Fish drying on Deer Island

William James Feltham, better known as Bill, was born on Deer Island in 1938 to Noah and Daisy Feltham. His paternal grandfather, Caleb Feltham, was one of thirteen men tragically lost on the schooner Little Jap in 1909, shortly after the birth of Bill’s father Noah. Bill’s grandmother remarried to Avlin Feltham, the man that Bill would know as his grandfather.

Bill fished on Deer Island with his father Noah, his grandfather Av, and his Uncle Ralph from eleven to eighteen years old.

“We had a standard motor boat - probably about 26-28 feet long (sometimes called a trapskiff). If the traps were close to the island we used to row to them. There were 3 or 4 oars on each side. I always used to go out in the motor boat with my uncle Ralph, and we’d always have two punts in tow.” Uncle Ralph would be hauling the trawl, while Bill jigged for cod. Bill would always know which fish were his because he cut their tails to mark them when he brought them aboard.
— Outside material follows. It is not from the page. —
DFT-r2SCAN run on BaAgCuSb2 (P4/nmm, No. 129), (1 0 0) surface plane, 9.4 Å thick film finished: mean nearest-neighbour (NN) spacing = 2.837 Å, film thickness (nucleus to nucleus) = 7.468 Å, shortest nearest-neighbor distance = 2.608 Å
DFT-r2SCAN run on HfTa2Ge2 (P4/mbm), (100) surface, 3.5 Å film finished: mean nearest-neighbour (NN) spacing = 2.631 Å, film thickness (nucleus to nucleus) = 2.597 Å, shortest nearest-neighbor distance = 2.484 Å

As a boy, Bill recalls helping his father and uncle build boats. “I use to go down to where my uncle Ralph Feltham was building a boat and he used to get me to plane down some of the plank he had there and things like that... I was always interested in shaping the wood.”



When Bill finished high school in 1955, he moved from Deer Island to Glovertown where he became a teacher at Glovertown Academy and raised three children with his wife Edith (nee Butt). In Glovertown, Bill built several boats with his father-in-law Clyde Butt and about half a dozen others on his own.

“One of the first ones I built on my own was in my basement. A good friend of mine came to visit when I had her finished and sized her up. She was painted white and trimmed with red. I can see him now shaking his head," Bill laughs. "'Oh my... the Peppermint Knob.’ That’s what he called my boat!”